Activity
Below is a listing from which only part is wanted; return exactly the lines from the one with "First-principles data" up to and including the one with "constants 149.6 K".
◇ ◇ ◇
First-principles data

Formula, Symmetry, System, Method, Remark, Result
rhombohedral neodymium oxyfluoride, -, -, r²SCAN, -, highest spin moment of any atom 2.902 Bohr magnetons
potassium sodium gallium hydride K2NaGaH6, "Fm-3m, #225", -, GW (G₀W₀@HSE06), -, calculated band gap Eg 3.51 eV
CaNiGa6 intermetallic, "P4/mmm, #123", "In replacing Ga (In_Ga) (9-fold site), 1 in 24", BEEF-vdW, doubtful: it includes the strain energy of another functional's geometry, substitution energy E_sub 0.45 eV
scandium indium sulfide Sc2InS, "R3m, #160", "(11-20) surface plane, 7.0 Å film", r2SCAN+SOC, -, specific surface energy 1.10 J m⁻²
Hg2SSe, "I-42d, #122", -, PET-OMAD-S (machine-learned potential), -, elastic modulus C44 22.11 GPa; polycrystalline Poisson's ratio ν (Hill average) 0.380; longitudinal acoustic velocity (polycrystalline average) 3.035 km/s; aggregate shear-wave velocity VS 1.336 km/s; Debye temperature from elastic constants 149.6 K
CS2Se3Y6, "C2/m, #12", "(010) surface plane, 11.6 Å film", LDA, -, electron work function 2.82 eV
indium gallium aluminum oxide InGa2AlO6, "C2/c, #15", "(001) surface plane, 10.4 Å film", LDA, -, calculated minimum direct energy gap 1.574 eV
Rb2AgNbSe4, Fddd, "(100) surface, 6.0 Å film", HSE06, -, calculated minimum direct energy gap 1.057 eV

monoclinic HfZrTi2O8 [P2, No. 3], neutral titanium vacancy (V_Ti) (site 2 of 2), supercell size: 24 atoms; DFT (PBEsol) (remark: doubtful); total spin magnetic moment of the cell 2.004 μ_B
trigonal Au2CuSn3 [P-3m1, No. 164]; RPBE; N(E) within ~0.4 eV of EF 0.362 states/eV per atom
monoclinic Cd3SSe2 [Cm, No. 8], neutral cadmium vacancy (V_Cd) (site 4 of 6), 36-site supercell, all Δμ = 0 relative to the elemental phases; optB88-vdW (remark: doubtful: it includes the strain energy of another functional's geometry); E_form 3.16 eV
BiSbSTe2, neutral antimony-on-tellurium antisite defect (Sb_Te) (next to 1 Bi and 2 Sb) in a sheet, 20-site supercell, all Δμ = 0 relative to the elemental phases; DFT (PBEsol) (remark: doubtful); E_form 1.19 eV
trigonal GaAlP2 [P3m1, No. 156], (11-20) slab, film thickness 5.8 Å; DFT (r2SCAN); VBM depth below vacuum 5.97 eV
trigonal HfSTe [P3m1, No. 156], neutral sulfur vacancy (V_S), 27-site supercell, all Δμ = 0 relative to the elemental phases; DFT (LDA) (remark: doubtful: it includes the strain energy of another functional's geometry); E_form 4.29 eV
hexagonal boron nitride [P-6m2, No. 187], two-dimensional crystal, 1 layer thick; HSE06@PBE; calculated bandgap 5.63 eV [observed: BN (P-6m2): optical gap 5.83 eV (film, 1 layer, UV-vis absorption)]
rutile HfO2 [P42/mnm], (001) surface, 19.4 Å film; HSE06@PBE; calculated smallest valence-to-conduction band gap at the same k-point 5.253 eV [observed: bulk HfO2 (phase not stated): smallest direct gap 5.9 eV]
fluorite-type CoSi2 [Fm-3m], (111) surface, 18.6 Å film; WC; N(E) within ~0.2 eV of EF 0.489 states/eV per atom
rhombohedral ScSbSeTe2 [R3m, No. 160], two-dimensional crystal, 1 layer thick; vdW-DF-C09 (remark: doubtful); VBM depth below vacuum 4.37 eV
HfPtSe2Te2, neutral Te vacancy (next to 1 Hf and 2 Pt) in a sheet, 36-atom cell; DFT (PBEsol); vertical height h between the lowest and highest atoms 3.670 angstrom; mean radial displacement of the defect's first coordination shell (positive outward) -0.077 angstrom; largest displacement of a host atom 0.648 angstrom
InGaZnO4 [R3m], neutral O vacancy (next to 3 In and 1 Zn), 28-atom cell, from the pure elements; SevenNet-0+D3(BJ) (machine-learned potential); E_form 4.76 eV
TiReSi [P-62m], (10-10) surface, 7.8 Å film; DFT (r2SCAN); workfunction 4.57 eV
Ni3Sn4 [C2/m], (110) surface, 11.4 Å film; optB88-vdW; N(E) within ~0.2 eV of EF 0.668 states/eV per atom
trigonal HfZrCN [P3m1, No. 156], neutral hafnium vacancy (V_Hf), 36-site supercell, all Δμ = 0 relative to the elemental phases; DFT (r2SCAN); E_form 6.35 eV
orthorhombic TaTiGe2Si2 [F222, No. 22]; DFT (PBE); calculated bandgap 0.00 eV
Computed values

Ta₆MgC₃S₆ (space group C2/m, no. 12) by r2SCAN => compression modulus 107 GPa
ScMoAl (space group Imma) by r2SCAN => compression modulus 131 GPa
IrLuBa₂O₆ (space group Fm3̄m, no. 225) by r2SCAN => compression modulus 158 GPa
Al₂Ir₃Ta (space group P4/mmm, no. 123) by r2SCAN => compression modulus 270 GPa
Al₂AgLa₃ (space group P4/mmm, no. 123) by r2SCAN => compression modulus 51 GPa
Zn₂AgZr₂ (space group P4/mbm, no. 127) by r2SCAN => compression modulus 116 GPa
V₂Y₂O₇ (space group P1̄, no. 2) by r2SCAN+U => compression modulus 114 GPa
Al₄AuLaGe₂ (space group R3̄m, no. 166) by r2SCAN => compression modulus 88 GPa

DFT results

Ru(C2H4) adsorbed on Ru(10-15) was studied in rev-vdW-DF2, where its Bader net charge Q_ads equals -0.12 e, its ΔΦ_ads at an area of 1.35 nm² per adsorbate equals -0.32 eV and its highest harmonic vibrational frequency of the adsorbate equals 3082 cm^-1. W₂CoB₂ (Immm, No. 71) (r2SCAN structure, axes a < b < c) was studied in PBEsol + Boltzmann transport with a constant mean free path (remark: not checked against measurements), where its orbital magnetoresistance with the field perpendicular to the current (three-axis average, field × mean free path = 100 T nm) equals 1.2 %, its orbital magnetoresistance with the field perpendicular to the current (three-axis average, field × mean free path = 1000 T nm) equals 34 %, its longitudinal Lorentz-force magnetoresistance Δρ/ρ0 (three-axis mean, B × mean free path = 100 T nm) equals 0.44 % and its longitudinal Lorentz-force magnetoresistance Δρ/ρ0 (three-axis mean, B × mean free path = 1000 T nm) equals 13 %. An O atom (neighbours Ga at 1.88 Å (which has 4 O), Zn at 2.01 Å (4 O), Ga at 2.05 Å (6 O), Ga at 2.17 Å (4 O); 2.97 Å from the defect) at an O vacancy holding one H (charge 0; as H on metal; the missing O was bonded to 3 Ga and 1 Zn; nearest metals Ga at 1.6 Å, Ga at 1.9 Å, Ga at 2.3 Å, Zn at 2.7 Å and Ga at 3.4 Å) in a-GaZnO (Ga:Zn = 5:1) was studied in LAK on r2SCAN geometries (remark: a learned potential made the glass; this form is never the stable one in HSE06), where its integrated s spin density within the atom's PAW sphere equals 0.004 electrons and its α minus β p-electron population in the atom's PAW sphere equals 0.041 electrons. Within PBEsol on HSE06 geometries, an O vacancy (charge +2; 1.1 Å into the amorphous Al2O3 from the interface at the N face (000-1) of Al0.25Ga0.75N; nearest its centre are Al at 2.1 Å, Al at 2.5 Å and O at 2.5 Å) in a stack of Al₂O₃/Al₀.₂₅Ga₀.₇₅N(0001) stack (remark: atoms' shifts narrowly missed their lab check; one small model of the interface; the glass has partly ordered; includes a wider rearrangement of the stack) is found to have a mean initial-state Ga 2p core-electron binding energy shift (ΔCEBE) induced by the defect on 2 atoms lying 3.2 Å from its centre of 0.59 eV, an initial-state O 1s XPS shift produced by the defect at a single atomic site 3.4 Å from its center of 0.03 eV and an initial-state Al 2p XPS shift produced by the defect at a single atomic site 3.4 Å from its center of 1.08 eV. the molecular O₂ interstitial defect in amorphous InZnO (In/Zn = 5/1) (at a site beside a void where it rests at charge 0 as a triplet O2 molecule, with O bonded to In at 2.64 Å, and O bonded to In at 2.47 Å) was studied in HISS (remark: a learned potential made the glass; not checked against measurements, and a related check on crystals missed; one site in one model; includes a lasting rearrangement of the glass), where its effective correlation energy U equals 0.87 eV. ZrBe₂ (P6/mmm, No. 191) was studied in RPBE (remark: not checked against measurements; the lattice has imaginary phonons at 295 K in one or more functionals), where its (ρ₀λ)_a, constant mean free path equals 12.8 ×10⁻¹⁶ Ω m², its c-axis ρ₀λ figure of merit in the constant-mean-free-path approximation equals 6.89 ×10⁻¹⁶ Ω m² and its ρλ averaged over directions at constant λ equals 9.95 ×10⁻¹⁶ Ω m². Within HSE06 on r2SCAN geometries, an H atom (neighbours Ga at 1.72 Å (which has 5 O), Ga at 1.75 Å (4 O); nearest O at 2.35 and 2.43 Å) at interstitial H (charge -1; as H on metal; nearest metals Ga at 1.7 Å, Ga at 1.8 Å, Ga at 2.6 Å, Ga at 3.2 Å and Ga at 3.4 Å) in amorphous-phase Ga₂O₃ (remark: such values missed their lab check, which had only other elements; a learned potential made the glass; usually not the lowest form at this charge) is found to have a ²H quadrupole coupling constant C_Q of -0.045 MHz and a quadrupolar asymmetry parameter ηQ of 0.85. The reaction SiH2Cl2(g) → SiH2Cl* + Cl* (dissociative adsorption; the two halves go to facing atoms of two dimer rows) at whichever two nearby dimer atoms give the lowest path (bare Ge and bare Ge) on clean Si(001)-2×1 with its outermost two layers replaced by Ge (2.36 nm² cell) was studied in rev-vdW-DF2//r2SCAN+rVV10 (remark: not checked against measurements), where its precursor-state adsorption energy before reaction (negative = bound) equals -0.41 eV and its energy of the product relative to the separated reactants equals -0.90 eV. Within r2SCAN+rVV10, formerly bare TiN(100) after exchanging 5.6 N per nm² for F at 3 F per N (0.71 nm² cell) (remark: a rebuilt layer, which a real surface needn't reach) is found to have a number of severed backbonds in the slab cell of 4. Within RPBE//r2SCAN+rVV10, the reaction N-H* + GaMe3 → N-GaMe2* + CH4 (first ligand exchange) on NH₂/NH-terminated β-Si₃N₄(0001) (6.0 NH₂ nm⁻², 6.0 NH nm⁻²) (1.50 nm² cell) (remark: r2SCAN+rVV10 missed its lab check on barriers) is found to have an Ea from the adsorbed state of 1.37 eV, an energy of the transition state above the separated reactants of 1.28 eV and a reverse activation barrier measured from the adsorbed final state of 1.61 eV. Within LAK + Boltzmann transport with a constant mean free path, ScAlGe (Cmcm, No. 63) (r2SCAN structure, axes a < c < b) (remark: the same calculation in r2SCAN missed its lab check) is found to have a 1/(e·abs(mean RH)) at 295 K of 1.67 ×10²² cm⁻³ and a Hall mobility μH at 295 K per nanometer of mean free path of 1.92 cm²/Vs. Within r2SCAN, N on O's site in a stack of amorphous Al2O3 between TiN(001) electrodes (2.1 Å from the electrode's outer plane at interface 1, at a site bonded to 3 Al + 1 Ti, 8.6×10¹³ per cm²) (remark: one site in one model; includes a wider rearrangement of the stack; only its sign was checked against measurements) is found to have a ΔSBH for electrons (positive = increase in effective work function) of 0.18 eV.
◇ ◇ ◇
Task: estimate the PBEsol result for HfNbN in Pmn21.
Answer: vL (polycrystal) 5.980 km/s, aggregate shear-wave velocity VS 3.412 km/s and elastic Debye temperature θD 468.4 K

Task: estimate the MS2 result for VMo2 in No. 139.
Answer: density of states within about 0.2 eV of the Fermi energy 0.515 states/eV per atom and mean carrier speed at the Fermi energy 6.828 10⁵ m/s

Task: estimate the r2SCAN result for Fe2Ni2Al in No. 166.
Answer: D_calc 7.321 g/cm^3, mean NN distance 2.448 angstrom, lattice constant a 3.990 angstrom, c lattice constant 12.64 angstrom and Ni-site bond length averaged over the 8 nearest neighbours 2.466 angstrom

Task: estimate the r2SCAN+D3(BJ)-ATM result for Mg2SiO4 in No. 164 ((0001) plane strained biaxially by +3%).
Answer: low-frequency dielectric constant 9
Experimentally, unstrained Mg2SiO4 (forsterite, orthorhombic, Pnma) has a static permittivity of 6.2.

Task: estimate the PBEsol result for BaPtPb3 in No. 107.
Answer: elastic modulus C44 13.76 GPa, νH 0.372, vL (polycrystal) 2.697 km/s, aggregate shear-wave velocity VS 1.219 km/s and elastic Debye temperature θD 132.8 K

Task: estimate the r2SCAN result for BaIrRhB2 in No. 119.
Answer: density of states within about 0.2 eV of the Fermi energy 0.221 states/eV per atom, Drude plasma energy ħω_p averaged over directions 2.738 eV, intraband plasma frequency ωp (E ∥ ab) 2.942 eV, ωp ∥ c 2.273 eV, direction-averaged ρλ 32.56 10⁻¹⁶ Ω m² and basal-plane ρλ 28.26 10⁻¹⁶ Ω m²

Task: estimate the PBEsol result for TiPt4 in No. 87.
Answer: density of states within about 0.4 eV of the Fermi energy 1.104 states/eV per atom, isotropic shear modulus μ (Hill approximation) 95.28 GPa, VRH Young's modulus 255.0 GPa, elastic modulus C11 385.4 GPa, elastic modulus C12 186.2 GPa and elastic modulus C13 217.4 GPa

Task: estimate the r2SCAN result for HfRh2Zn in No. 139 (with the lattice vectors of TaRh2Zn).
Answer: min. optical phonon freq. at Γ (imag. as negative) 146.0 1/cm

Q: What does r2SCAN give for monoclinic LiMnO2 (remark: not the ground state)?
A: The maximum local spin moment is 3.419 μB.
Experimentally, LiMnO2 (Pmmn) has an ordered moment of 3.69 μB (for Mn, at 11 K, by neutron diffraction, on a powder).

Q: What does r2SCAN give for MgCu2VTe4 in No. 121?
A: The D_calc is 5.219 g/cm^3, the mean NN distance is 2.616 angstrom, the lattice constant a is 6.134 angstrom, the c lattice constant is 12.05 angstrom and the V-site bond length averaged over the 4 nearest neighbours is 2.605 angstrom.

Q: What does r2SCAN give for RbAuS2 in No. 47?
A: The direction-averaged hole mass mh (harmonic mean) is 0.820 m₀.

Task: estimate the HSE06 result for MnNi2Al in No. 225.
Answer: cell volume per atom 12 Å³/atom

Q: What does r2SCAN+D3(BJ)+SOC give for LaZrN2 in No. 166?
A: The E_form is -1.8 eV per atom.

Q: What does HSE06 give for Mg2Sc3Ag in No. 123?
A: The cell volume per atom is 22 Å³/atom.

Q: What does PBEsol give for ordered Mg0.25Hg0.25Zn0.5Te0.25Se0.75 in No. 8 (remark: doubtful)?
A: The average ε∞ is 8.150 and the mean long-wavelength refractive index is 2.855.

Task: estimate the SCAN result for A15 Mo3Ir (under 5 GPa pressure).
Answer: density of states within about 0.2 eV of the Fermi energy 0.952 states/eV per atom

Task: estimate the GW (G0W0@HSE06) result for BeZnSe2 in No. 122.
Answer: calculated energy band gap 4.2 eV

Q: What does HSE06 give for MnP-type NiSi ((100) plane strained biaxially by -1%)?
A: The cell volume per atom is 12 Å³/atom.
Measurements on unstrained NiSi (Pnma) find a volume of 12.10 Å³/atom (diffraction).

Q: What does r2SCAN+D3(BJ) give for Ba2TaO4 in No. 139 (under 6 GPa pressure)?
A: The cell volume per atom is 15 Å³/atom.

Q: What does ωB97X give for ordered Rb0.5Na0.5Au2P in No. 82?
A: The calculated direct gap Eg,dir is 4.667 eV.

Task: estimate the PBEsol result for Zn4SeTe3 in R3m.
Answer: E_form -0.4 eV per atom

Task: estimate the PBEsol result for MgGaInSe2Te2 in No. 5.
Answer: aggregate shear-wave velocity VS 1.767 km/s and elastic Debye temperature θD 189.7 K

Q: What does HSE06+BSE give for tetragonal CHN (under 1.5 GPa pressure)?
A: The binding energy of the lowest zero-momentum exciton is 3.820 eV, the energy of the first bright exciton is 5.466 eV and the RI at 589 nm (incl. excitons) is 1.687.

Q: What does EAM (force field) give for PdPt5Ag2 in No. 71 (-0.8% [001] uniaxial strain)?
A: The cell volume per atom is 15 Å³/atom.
◇ ◇ ◇
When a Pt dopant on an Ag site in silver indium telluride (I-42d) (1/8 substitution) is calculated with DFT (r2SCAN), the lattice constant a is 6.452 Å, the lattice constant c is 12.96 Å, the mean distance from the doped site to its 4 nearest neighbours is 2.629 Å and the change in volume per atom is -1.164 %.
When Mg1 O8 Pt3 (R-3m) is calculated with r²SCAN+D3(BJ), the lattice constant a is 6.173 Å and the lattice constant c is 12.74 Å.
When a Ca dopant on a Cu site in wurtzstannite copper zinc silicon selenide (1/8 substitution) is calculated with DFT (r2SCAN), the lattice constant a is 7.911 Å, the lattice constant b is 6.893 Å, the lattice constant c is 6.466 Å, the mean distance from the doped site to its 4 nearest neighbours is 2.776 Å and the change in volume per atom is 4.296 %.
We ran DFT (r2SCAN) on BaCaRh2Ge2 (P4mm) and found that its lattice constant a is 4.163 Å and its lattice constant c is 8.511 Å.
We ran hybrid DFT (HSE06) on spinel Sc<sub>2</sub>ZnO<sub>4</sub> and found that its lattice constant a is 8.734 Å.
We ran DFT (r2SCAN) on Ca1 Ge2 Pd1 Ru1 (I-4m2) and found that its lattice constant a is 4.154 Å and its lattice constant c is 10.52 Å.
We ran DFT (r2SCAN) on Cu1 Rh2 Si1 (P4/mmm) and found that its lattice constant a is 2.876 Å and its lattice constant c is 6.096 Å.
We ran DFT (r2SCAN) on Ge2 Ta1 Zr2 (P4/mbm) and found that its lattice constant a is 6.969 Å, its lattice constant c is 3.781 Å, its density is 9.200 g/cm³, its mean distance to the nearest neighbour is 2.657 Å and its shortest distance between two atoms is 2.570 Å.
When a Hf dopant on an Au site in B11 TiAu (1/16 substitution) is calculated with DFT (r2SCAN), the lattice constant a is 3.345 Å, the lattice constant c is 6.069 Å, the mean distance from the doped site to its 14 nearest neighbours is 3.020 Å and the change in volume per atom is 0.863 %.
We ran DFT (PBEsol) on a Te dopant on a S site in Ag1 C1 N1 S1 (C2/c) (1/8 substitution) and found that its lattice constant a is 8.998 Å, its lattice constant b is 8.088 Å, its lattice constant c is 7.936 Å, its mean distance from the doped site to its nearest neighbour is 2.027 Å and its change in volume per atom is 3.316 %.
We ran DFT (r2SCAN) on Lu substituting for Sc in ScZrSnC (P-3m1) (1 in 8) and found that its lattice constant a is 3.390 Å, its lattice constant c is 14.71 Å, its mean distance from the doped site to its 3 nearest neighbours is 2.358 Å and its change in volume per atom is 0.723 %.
◇ ◇ ◇
Solution to the exercise
First-principles data

Formula, Symmetry, System, Method, Remark, Result
rhombohedral neodymium oxyfluoride, -, -, r²SCAN, -, highest spin moment of any atom 2.902 Bohr magnetons
potassium sodium gallium hydride K2NaGaH6, "Fm-3m, #225", -, GW (G₀W₀@HSE06), -, calculated band gap Eg 3.51 eV
CaNiGa6 intermetallic, "P4/mmm, #123", "In replacing Ga (In_Ga) (9-fold site), 1 in 24", BEEF-vdW, doubtful: it includes the strain energy of another functional's geometry, substitution energy E_sub 0.45 eV
scandium indium sulfide Sc2InS, "R3m, #160", "(11-20) surface plane, 7.0 Å film", r2SCAN+SOC, -, specific surface energy 1.10 J m⁻²
Hg2SSe, "I-42d, #122", -, PET-OMAD-S (machine-learned potential), -, elastic modulus C44 22.11 GPa; polycrystalline Poisson's ratio ν (Hill average) 0.380; longitudinal acoustic velocity (polycrystalline average) 3.035 km/s; aggregate shear-wave velocity VS 1.336 km/s; Debye temperature from elastic constants 149.6 K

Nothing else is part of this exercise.